Playing in Time
with David Rojas
Turner Foundation Music and Imagination Program Uses Jazz and Blues to Teach Life
By Charles Donelan | January 6, 2022
Five afternoons a week, a group of teens converges on the 500 block of West Canon Perdido for band practice in a new open-air studio. Despite their musical apprenticeship — the stops and starts, the flubs and retakes — a curious listener might be surprised to recognize that the themes and flights of lyricism are from the great Black music canon: jazz.

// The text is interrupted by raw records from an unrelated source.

First-principles data

- ZrNa2S3 [C2/m]: HSE theoretical E_g 2.7 eV
- Bi12Mn6Mg6BaCs5 [Pmm2]: r²SCAN E_form -0.4 eV/atom
- VSCl [C2/m], (100) surface: r²SCAN+rVV10 valence band maximum below the vacuum level 5.8 eV
- AlScP2 [P3m1]: r²SCAN+rVV10 D_calc 2.84 g/cc, cohesive energy E_c 4.92 eV/atom, total DOS at the Fermi energy 0.126 per eV per atom
- Fe5Nb2Zr [P63mc], (10-11) surface: r²SCAN surface energy per unit area 2.6 J m-2
- Bi2Sr2O7 [Imma]: r²SCAN+rVV10 magnetic moment per atom 0.0 μ_B/atom
- SiTe4 [C2/m], spin polarisation off: r²SCAN+rVV10 cell volume per atom 33 Å3/atom
- Ba2Sb2Te5 [I4/mmm]: r²SCAN D_calc 6.00 g/cc, formation energy with respect to competing phases 230 meV/atom, cohesive energy E_c 3.06 eV/atom, total DOS at the Fermi energy 0.64 per eV per atom
- Ti2NiLa4N7 [P42/mmc]: r²SCAN D_calc 6.31 g/cc, formation energy with respect to competing phases 6 meV/atom, cohesive energy E_c 6.05 eV/atom, total DOS at the Fermi energy 0.07 per eV per atom
- Pd5Te3 [Cmcm]: r²SCAN+rVV10 cell volume per atom 19 Å3/atom
- B2SeS2 [Cc]: r²SCAN+rVV10 magnetic moment per atom 0.0 μ_B/atom
- Cu3LaSb2 [P4/nmm]: r²SCAN+rVV10 theoretical E_g 0.0 eV
- Al2Mn4B4O12Te [I-42m], (100) surface: r²SCAN+U surface energy per unit area 1.4 J m-2
- GeTcO4 [P21/c]: r²SCAN magnetic moment per atom 0.0 μ_B/atom
- InNaPo2 [R-3m]: r²SCAN D_calc 6.97 g/cc, formation energy with respect to competing phases 72 meV/atom, cohesive energy E_c 2.47 eV/atom, total DOS at the Fermi energy 0.11 per eV per atom
- MoNiCuO5 [C2/c]: r²SCAN maximum magnetic moment on an individual atom 1.58 μB, volume magnetization μ_0M 0.00 T
- ZrGe7 [Cmcm]: r²SCAN E_form -0.1 eV/atom
- Cs4H2Te [Cmmm]: r²SCAN+rVV10 D_calc 3.50 g/cc, formation energy with respect to competing phases 97 meV/atom, cohesive energy E_c 2.11 eV/atom
- PdRh2Si3 [P21/c]: r²SCAN D_calc 7.79 g/cc, formation energy with respect to competing phases -7 meV/atom, total DOS at the Fermi energy 0.18 per eV per atom
- NiZnLa2S5 [Pnma]: r²SCAN+rVV10 E_form -1.7 eV/atom
- Sr2MgGe2O7 [P-421m]: the RPA on formation and cohesion (on r²SCAN's orbitals) cohesive energy E_coh from ACFDT-RPA 5.13 eV/atom, formation energy from exact exchange plus RPA correlation (EXX+RPA) -2.68 eV/atom
- AgPd3Ge [P4/nmm]: r²SCAN cell volume per atom 16 Å3/atom
- Be4MgCN2 [R-3m]: r²SCAN cell volume per atom 7 Å3/atom
- Zn3BN3 [P-6]: r²SCAN cell volume per atom 13 Å3/atom
- InHfPo [P4/nmm]: r²SCAN+rVV10 E_form -0.3 eV/atom
- Nb8Fe15Ru [R-3m]: r²SCAN cell volume per atom 14 Å3/atom
- Ga5Ge2Bi [Pm]: r²SCAN E_form 0.1 eV/atom
- Li2CdGeSe4 [Pmn21]: r²SCAN+rVV10 cell volume per atom 24 Å3/atom
- RuW [P-6m2]: r²SCAN D_calc 16.08 g/cc, cohesive energy E_c 7.00 eV/atom, total DOS at the Fermi energy 0.772 per eV per atom
- Li2MnO6 [R-3]: r²SCAN+U maximum magnetic moment on an individual atom 2.56 μB, volume magnetization μ_0M 0.00 T, energy of the lowest non-ferromagnetic order relative to the ferromagnetic state -27 meV per magnetic atom
- SnMn4Ti2Ge [P4/mmm], double counting: fixed, bands: pbesol, kelvin: 600: PBEsol+DMFT at 600 K with a fixed double counting magnetic-ion PDOS normalized to the total DOS at the poorer DMFT gap edge (0 when the gap is absent or determined by a wide band) 0.00 %
- Ni2MoSe5 [P-3]: r²SCAN+rVV10 magnetic moment per atom 0.0 μ_B/atom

Approximately 40 students from the Lighthouse and Village at Santa Barbara apartments are currently enrolled in the Turner Foundation Music and Imagination Program (TFMI), where they are learning to play classic jazz and blues compositions by mid-20th-century greats, such as Thad Jones, Herbie Hancock, Hazel Scott, and Sonny Rollins. Whether they are 14-year-old veterans or 9-year-old beginners, these Westside kids choose to spend their precious after-school hours practicing the chord changes of bebop and the intervals of the blues. What, in 2021, could be motivating them to do this?
The answer is the story of the Turner Foundation Music and Imagination program (TFMI) and how its director, David Rojas, is bringing the joy and the discipline of structured musical improvisation to the youth of the city’s Westside.